#### EXCERPTED TEXT:
So I think this means that next we have to debug into the underlying Go SFTP library, roughly in the vicinity of here?

I'll tentatively hand off to you for that, because ISTR that you had been debugging the Go SFTP library anyway earlier, and so you probably have it built, know how to get rclone to use your source-built library, etc. Let me know if my assumption that this next step is easier for you than for me is wrong, though.

@kfogel
Copy link
Contributor

kfogel commented Feb 5, 2023

@slifty Oh, I forgot! You haven't been able to reproduce the bug, whereas it reproduces reliably for me.

In that case, if you'd like me to debug into the Go SFTP library, let me know. (I might need some tips from you on how to build and link rclone against it, but I wouldn't bug you until I'd tried.)

@slifty
Copy link
Contributor Author

slifty commented Feb 7, 2023

I am able to reproduce now! (I set up rclone inside of the permanent devenv / on a debian box so that's all)

#### ASSIGNMENT:
In the thread about debugging the Go SFTP library, where does slifty say rclone was set up before the bug could be reproduced?

#### SOURCE MATERIAL:
Formula & Symmetry & Method & Result \\
\hline
monoclinic TaNb$_{3}$V & #12 & r2SCAN & density of states at the Fermi energy including spin-orbit interaction 1.07 per eV per atom; atomization energy per atom with SOC 6.22 eV/atom \\
monoclinic TlCuPuBr$_{5}$ & #15 & r2SCAN+U & ΔE$_{hull}$ 52 meV atom⁻¹; mass density 5.48 g/cm³ \\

#### OUTPUT:
Inside of the permanent devenv / on a debian box.